In the months before he died I had begun to wonder whether the enthusiasm within the international left for the hero of Camden might have begun to subside. The reaction to his death has certainly disabused me of that notion. The enthusiasm seems to have been as strong as ever right until the end. In the circumstances, I draw your attention to a column by James Bloodworth for the important argument encapsulated in its title: 'These eulogies for Chavez give the Left a bad name'. Don't they just! James writes:
During the Cold War, the old argument we on the Left used to confront was that while the Communist regimes in the East had achieved a degree of social equality, they had done so with a heavy price attached – the loss of the most basic freedoms. Honest Western Communists would admit as much, and would say that they really viewed things like freedom of the press and the right to strike as a bourgeois irrelevance to the workers of Russia and Eastern Europe. Much more important to the toilers of the East was the fulfilment of material equality and the alleviation of extreme poverty.
Today's version of this sinister argument is phrased differently but its implications are not much better. How dare we in the West lecture those on a dollar or two a day about human rights? People in faraway lands are not worried about things like freedom of speech and the right to vote; they simply want food on the table, so the argument goes.
Yet even a short stay in Raul Castro's Cuba – Hugo Chavez's closest political ally and one of the few remaining states that still follows the failed model of state Socialism Chavez hoped to emulate - refutes the fallacy of redistribution without liberty. On that beleaguered island (which I have visited half a dozen times, before you ask), corruption is endemic and double-think is a way of life...
Under Chavez's rule in Venezuela, it is true, as his Western fans enjoy repeating, that wealth was redistributed and the living standards of the poorest were raised to an extent previously unknown.
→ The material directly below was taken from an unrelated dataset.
MACE-MPA-0 (machine-learned potential) predicts that tetragonal O<sub>4</sub>SiZn<sub>2</sub> [#121] (+0.5% uniaxial strain along [001]) has an energy relative to the unstrained cell of 0.055 meV/atom and a uniaxial stress, positive in tension of 0.272 GPa. DFT-PBEsol predicts that tetragonal InRuSc<sub>2</sub> [#123] (at 4.5 GPa) has a density of states within about 0.2 eV of the Fermi level of 0.360 states/eV per atom and a mean Fermi velocity of 5.423 10⁵ m/s. DFT (r2SCAN) predicts that cubic Bi<sub>3</sub>Nb<sub>4</sub>Rh<sub>4</sub>Sb [#215] has a lowest optical phonon at the zone centre (negative if imaginary) of 53.75 cm⁻¹. Measurements on HfSe2 (P-3m1) find a band gap of 1.1 eV. DFT (LDA) gives orthorhombic HfSe<sub>2</sub> [#62] a calculated band gap of 0.00 eV. DFT (r2SCAN) predicts that hexagonal C<sub>2</sub>PSiW<sub>4</sub> [#187] has a calculated band gap of 0.00 eV. DFT (LDA) predicts that graphite (C) [#194] (+3.6% shear strain between [11-20] and [0001]) has an energy relative to the unstrained cell of 0.167 meV/atom and a shear stress of 0.174 GPa. MACE-MPA-0+D3(BJ) (machine-learned potential) predicts that monoclinic In<sub>4</sub>SSe<sub>2</sub>Te [#6] has a shear modulus (Hill average) of 11.50 GPa, a Young's modulus (Hill average) of 29.59 GPa and a Poisson's ratio (Hill average) of 0.287. PET-OMat-S (machine-learned potential) gives monoclinic ordered Sn<sub>0.5</sub>Ge<sub>0.5</sub>O [#4] a volume of 17.1 Å³/atom. MS-PBEl predicts that rhombohedral AsGa<sub>4</sub>PSb<sub>2</sub> [#160] has a density of states within about 0.2 eV of the Fermi level of 0.026 states/eV per atom. DFT-PBEsol predicts that rhombohedral Mn<sub>3</sub>Nb<sub>2</sub>Sn [#166] has a density of states within about 0.2 eV of the Fermi level of 1.061 states/eV per atom, a spin polarisation near the Fermi level of 61.00 %, a shear modulus (Hill average) of 86.57 GPa, a Young's modulus (Hill average) of 228.1 GPa, an elastic constant C11 of 321.3 GPa and an elastic constant C12 of 176.1 GPa. HSE06+D3(BJ) predicts that trigonal Hf<sub>2</sub>PtS<sub>5</sub>Se [#156] (-1% uniaxial strain along [1-100]) has a volume of 20.2 Å³/atom. PET-OMat-S (machine-learned potential) predicts that orthorhombic Ga<sub>6</sub>PSb<sub>5</sub> [#25] has a bulk modulus of 47 GPa.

But that came at the cost of an emaciated judiciary, a terrified press and a compliant trade union movement. If there is anything Socialists should have learnt from the 20th century, it is this: leaders who promise prosperity at the expense of freedom rarely deliver either.
The apologists' theme that has popped up round and about over the last few days is that regrettable as were some of Chavez's anti-democratic misdemeanours, those of others have been as bad or worse. Why should anyone on the left be commending a leader on the grounds that there are equally bad or worse examples than his? What about a leader of the left who would be a better example? And a thoroughgoing democrat? The eulogies for Chavez in face of his evident shortcomings as a democrat are further testimony to the persistent failing of that part of the left that still hasn't learned from its own past: the failing of treating equality and/or anti-capitalism as more important than democratic rights and liberties. Fortunately, this part of the left isn't the whole of it. But what James says is true: they give the left a bad name.